**EXERCISE REQUIREMENTS:**
Use the forum post about the Book of Mormon and the Quran to answer these questions, giving a full sentence for each.
(a) How many followers does the Koran have, according to the words quoted from Themis?
(b) For which audience did the foundational claims of the Book of Mormon make sense?
(c) Who is named as the one that people may doubt spoke to Muhammad?

**SOURCE TEXT:**
Post by _honorentheos »

Themis wrote:
bomgeography wrote:The Book of Mormon is the bedrock of the church nobody in its almost 200 years have been able to crack its foundation the it is a written record of Christ visiting the indigenous people of America.


I could say that about the Koran, and it has over a billion followers. At least it was written over a thousand years ago.

His comment isn't true. The foundational claims of the Book of Mormon which made sense to it's original 19th c. audience have been exposed as false. The modern LDS Church has modified the background context repeatedly to address this. We're even seeing respected LDS historians and thinkers suggesting one need only focus on the book in an allegorical way rather than as history.

The Quran has it's mythological aspects, and one may wonder how accurately it really reflects the recitations of the Prophet Muhammad. But no one doubts the existing of Muhammad even if they may doubt that he was spoken to by Gabriel or that there are angels at all. But in the archeological sense, the Quran is far superior to the Book of Mormon and will be so until Mormons accept it's value for explaining human history is limited to the 19th c. American frontier.
The world is always full of the sound of waves..but who knows the heart of the sea, a hundred feet down? Who knows it's depth?

**RECORDS PROVIDED:**

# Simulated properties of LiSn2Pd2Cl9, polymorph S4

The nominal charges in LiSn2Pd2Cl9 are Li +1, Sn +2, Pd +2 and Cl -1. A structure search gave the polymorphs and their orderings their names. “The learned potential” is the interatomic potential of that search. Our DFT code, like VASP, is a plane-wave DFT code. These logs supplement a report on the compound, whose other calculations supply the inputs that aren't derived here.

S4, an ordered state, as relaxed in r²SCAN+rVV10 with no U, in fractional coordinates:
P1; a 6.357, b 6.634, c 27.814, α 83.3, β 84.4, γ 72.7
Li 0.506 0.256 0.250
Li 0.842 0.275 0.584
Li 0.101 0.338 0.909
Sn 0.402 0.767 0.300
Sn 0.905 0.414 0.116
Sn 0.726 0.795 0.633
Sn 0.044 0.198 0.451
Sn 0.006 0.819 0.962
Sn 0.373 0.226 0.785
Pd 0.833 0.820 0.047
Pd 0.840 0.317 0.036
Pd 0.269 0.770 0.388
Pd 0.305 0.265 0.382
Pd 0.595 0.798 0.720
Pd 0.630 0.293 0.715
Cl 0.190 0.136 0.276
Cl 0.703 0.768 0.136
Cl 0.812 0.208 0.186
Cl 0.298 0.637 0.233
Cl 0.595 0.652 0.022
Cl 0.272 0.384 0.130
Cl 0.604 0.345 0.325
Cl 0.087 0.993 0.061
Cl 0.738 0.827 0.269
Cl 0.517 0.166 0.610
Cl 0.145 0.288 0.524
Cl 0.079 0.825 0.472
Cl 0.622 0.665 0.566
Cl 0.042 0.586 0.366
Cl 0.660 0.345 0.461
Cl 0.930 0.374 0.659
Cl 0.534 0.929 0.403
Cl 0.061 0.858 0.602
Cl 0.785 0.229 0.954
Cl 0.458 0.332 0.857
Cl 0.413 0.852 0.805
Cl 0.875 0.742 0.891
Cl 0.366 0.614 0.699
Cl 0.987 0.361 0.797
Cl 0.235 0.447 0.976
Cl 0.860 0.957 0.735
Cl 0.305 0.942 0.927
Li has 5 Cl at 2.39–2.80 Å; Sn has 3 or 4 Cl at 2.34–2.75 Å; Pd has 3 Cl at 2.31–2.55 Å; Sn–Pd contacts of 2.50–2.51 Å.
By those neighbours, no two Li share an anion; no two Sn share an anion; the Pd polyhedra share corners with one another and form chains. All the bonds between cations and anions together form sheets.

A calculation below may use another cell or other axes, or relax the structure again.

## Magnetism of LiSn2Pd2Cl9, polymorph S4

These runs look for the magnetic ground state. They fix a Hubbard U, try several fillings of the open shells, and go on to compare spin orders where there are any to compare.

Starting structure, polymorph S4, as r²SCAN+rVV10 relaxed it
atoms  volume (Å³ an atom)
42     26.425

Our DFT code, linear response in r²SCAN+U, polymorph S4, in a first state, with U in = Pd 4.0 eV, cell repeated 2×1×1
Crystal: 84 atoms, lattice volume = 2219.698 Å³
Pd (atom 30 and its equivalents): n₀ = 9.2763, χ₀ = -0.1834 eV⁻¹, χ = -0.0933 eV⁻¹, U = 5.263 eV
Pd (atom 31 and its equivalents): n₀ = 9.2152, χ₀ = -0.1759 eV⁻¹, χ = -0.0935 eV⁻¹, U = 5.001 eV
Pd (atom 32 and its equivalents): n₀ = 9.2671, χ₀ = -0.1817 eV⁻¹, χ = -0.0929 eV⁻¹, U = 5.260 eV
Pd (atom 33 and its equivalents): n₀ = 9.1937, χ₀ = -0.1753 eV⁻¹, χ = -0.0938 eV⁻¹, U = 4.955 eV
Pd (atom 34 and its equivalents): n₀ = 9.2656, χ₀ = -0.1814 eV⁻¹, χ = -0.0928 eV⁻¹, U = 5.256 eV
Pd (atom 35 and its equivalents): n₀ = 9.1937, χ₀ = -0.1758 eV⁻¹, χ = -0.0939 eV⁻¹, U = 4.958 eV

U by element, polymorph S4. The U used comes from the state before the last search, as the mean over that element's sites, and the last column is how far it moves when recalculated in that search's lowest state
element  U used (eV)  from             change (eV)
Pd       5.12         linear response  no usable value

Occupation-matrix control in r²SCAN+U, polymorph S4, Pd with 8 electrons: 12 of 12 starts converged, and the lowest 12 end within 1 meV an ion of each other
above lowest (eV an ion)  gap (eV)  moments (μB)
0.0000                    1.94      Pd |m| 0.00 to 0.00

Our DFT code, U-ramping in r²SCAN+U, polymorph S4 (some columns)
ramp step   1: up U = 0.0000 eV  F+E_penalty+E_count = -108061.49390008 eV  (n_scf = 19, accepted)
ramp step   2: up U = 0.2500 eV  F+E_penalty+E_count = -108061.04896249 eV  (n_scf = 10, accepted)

**ANSWER BELOW:**
(a) The Koran has over a billion followers.
(b) The foundational claims made sense to the book's original 19th c. audience.
(c) Gabriel is named as the one that people may doubt spoke to Muhammad.